EvaluationMar 17, 2026 · 3 min read

Why agent benchmarks lie — and what to measure instead

Most agent leaderboards measure the wrong thing. A practitioner's framework for evals that correlate with production reliability.

Open any agent leaderboard. You will see scores. You will see deltas. You will see celebratory release notes claiming new state-of-the-art on SWE-bench, GAIA, WebArena, OSWorld, or whichever benchmark is in fashion this quarter.

Now go ship one of those agents to a real customer. Read the bug reports. Listen to the support calls.
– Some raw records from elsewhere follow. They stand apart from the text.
DFT results

## tetragonal ThIr2Si2 in P4/nmm, #129, biaxially strained by +3% in the (001) plane
LAK results
density of states within about 0.2 eV of the Fermi level: 0.423 states/eV per atom

## RuPtNi2 in R-3m, on the lattice of CoPtNi2
PBE results
density of states within about 0.2 eV of the Fermi level: 1.221 states/eV per atom
mean Fermi velocity: 3.430 10⁵ m/s

## V2SeTe3 in P3m1, on the lattice of Mo2SeTe3
LDA results
density of states within about 0.2 eV of the Fermi level: 0.553 states/eV per atom
spin polarisation near the Fermi level: -24.76 %
largest spin moment on one atom: 0.872 μB

## tetragonal Y2V2O3S3 in P-4m2, #115
PBEsol results
density of states within about 0.2 eV of the Fermi level: 0.431 states/eV per atom
spin polarisation near the Fermi level: 67.96 %

## A15 V3Ge in Pm-3n, -4.5% biaxial strain in the (001) plane, other dimensions held
PBEsol results
density of states within about 0.2 eV of the Fermi level: 1.158 states/eV per atom
energy relative to the unstrained cell: 80.73 meV/atom
mean in-plane stress, positive in tension: -25.40 GPa

## trigonal TiSSe in P-3m1, #164
LDA results
density of states within about 0.2 eV of the Fermi level: 0.287 states/eV per atom

## orthorhombic BiNbZr2H6 in Amm2, #38, pressure: 1.5 GPa
optB88-vdW results
density of states within about 0.2 eV of the Fermi level: 0.405 states/eV per atom

## tetragonal Li2Ag3 in I4/mmm, #139
r2SCAN results
remark: doubtful: the k-mesh, or the interpolation on it, may be too coarse
density of states within about 0.2 eV of the Fermi level: 0.268 states/eV per atom

## orthorhombic IrCu3 in Pmm2, #25
r2SCAN results
density of states within about 0.2 eV of the Fermi level: 0.658 states/eV per atom
mean Fermi velocity: 4.016 10⁵ m/s

## monoclinic CrPAs in C2/m, #12, strained +1.5% in shear between [010] and [001]
PBE results
density of states within about 0.2 eV of the Fermi level: 0.309 states/eV per atom
energy relative to the unstrained cell: 0.797 meV/atom
shear stress: 1.234 GPa

## YGa2 in P6/mmm, +3% uniaxial strain along [0001]
WC results
density of states within about 0.2 eV of the Fermi level: 0.402 states/eV per atom
mean Fermi velocity: 6.491 10⁵ m/s

## trigonal MoPtTe4 in P-3m1, #164
SCAN results
remark: doubtful
density of states within about 0.2 eV of the Fermi level: 0.449 states/eV per atom

## Nb3S5Te, two-dimensional structure
GFN1-xTB (tight binding) results
density of states within about 0.2 eV of the Fermi level: 1.534 states/eV per atom

## monoclinic BiVSe4 in Cm, #8
LDA results
density of states within about 0.2 eV of the Fermi level: 0.571 states/eV per atom
largest spin moment on one atom: 0.000 μB

## tetragonal In2ScAlO6 in P4/mmm, #123, lattice parameters set to La2ScAlO6 values
revTPSS results
density of states within about 0.2 eV of the Fermi level: 0.346 states/eV per atom

## hexagonal BaTl2 in P6_3/mmc, #194, biaxially strained by +1.5% in the (0001) plane
PBEsol+D3(BJ) results
remark: doubtful
density of states within about 0.2 eV of the Fermi level: 0.183 states/eV per atom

The disconnect is not subtle. The disconnect is enormous.

What benchmarks measure

Most agent benchmarks measure task completion under generous constraints:

A clean, isolated environment with no concurrent state.
A well-specified task — the kind a researcher would write.
A generous turn budget, often with retries permitted.
A deterministic grading rubric that rewards finishing the task, regardless of how it was finished.

This is fine for what it is. It tells you whether the agent can, in principle, accomplish a task in the benchmark's distribution. It tells you very little about whether the agent will be usable when deployed against real work.

What production demands

A production agent is graded on a different rubric — one that the benchmarks do not measure:

Recovery from partial failure. Real environments are stateful and dirty. The agent will be invoked mid-workflow, with stale caches, a half-applied migration, and a tool that returned an error the agent has never seen before. Can it recover?
Cost predictability. The same task, run 100 times, will produce 100 different token costs in most agents. The variance is often 100× between the best and worst case. Production cannot tolerate this.
Side-effect discipline. Did the agent only modify the files it should have modified? Did it leave behind a clean working tree? Did it write to anything outside its sandbox?
Honesty under uncertainty. When the agent does not know whether its plan worked, does it say so — or does it confabulate a success?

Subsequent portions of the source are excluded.